Two converging strains of macroeconomic realities have led this statistic to matter more. On one hand, the large governmental governmental bailout in the developed markets (DM) of public and private financial institutions has been orchestrated by the creation of more public debt. Secondly, countries with extravagant spending patterns (and who were propped up by an exuberant global bond market during the good times) found that when the crisis hit, the cost of their debt ballooned.

The first group includes the US, the UK, etc., the second group includes, most prominently, Greece. Then there are countries that belong in both groups like Spain.

In essence, a whole range of macroeconomic anomalies have been reduced to understanding the dynamics of the levels of debt to the levels of possible tax revenues in the economy. Further, it is not the levels that have alone been the issue but the rate of growth of debt and GDP.

Like any ratio, there are two components to it. The numerator is the level of public debt. Some argue, private debt ought to be included in such calculations since it affects private consumption levels, which affects the GDP growth and tax revenues. The denominator is the level of GDP, which measures the entirety of an economy's output.

Predictably, there are three ways to influence this number. Change the numerator, the denominator or some combination of both. This debate over debt-to-GDP ratio can thus be reduced to individual movements of these variables; but as any student of history knows, economic variables rarely move on their own. This property where variable A influences another variable B, which in turn influences variable A is called endogeniety. And endogeniety is what makes much of economics so difficult. This exercise is no different.

Options

Faced with economic decline, one of the politically attractive options is to increase the levels of fiscal stimuli provided to the economy. By fiscal stimuli one usually refers to governmental programmes that generate (at least temporarily) employment, which would hopefully jump-start the economy. This is usually done by the governmental agencies borrowing money from the bond market with the promise of repaying it back in the future.
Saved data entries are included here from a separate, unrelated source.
A nitrogen dopant on an oxygen site (site 5 of 7) in Mg₄Zn₃O₇ (R3m, no. 160) (14.3% N) was studied in r²SCAN, where its lattice constant a equals 2.990 Å, its lattice constant c equals 51.88 Å, its mean distance from the doped site to its 6 nearest neighbours equals 2.159 Å and its change in volume per atom equals 0.954 %.

A (110)-cut slab of ZrTaC (about 9 Å thick (on the ordered crystal's own axes)) was studied in GGA-PBEsol, where its lattice constant a equals 5.559 Å, its lattice constant b equals 5.961 Å, its mean distance to the nearest neighbour equals 2.153 Å and its height between the outermost atoms equals 8.185 Å.

Within r2SCAN+rVV10, SnSbAs2 (R3m) is found to have a lattice constant a of 3.952 Å and a lattice constant c of 22.62 Å.

Within r2SCAN+rVV10, a niobium dopant on a molybdenum site (next to 6 S) in WMo₃S₆Te₂ (P6̄m2, no. 187) (1 in 9) is found to have a lattice constant a of 3.263 Å, a lattice constant c of 25.64 Å, a mean distance from the doped site to its 6 nearest neighbours of 2.458 Å and a change in volume per atom of -0.162 %.

germanium phosphide (GeP) (P3̄m1, no. 164) was studied in rev-vdW-DF2, where its lattice constant a equals 3.712 Å, its lattice constant c equals 6.834 Å, its density equals 4.219 g/cm³, its mean distance to the nearest neighbour equals 2.381 Å and its mean spacing of the layers equals 6.834 Å. In experiments on GeP (tetragonal high-pressure phase (distorted NaCl), quenched, I4mm), the density is 4.9 g/cm³ (X-ray density).

An iron dopant on a nickel site (16-fold site) in UNi₅ (F4̄3m, no. 216) (1 in 20) was studied in GGA-PBEsol (remark: doubtful), where its lattice constant a equals 6.682 Å, its mean distance from the doped site to its 16 nearest neighbours equals 2.797 Å and its change in volume per atom equals 0.450 %.

Within r²SCAN, HfTiGe₂O₈ (P2, no. 3) is found to have a lattice constant a of 4.554 Å, a lattice constant b of 5.452 Å and a lattice constant c of 4.906 Å.

Sb substituting for Ca in CaRhF6 (R-3) (1 in 4) was studied in r²SCAN, where its lattice constant a equals 5.245 Å, its lattice constant c equals 14.66 Å, its mean distance from the doped site to its 6 nearest neighbours equals 2.189 Å and its change in volume per atom equals 0.116 %.

Within r²SCAN, HfTiNi₂Cu₂Ga₂ (P4̄m2, no. 115) is found to have a lattice constant a of 4.219 Å and a lattice constant c of 6.028 Å.

Within r²SCAN, Pd₅Au₂Zn₂ (C2/m, no. 12) is found to have a lattice constant a of 11.98 Å, a lattice constant b of 4.014 Å and a lattice constant c of 6.006 Å.

Within r²SCAN, a sheet of Ta2Te2Se is found to have a lattice constant a of 3.485 Å, a lattice constant b of 20.57 Å and a height between the outermost atoms of 4.360 Å.

A tungsten dopant on a bismuth site in Sc₄BiTe₂Se (P2/m, no. 10) (1 in 4) was studied in r²SCAN, where its lattice constant a equals 7.149 Å, its lattice constant b equals 4.102 Å, its lattice constant c equals 7.118 Å, its mean distance from the doped site to its 6 nearest neighbours equals 2.580 Å and its change in volume per atom equals -0.095 %.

So, such programmes end up doing is increasing the GDP (at least temporarily), but they also increase the debt. This would be "okay" if the employment generated is long lasting; but understandably, targeted employment generation programmes don't have the best of reputations. Hence, much scepticism.

Thus, we have a diversity of opinion on if this is the best policy recourse. For eg, Guillermo Calvo at Columbia University argues that governments must phase out expenditure programmes.

In contrast, Francesco Giavazzi at Bocconi University argues that government expenditure programmes must continue, notwithstanding the financial pressures.

An in-between stance is advocated by Giancarlo Corsetti at the European University, who argues that precaution is needed while managing finances but that with each such move, the consequences are likely to worsen.

In this context, Kenneth Rogoff at Harvard and Carment Reinhart at University of Maryland have brought to bear historical data that argues against raising Debt-to-GDP ratio through fiscal expansion. They demonstrate that once the debt-to-GDP ratio goes up to 90 per cent, economic growth starts to slow down alarmingly, which affects the ability to repay debt.

In contrast, some like Paul Krugman have questioned the underlying data itself and that the 90 per cent cut-off is a line drawn in sand.

To make matters more complicated — the dollar, argue many, is the de-facto currency of the world. So, unlike say Portugal or Spain, the US can continue to raise levels of debt because the demand for dollar-denominated debt is high.

Wall Street however has increasingly argued that this is all a false debate. Morgan Stanley, for e.g., has increasingly argued that conventional measures of debt don't include contractual liabilities like commitments to pensions.

So, the real obligation is even higher. And that GDP is the wrong measure, because governmental revenues are what matter — not aggregate productive capacity. In essence, they believe that the situation is worse than we probably realise. And they have begun to hedge by gradually buying emerging markets debt. From the days of the Asian Currency Crises in 1998 — the world seems to have come a full circle. The irony of it all is inescapable!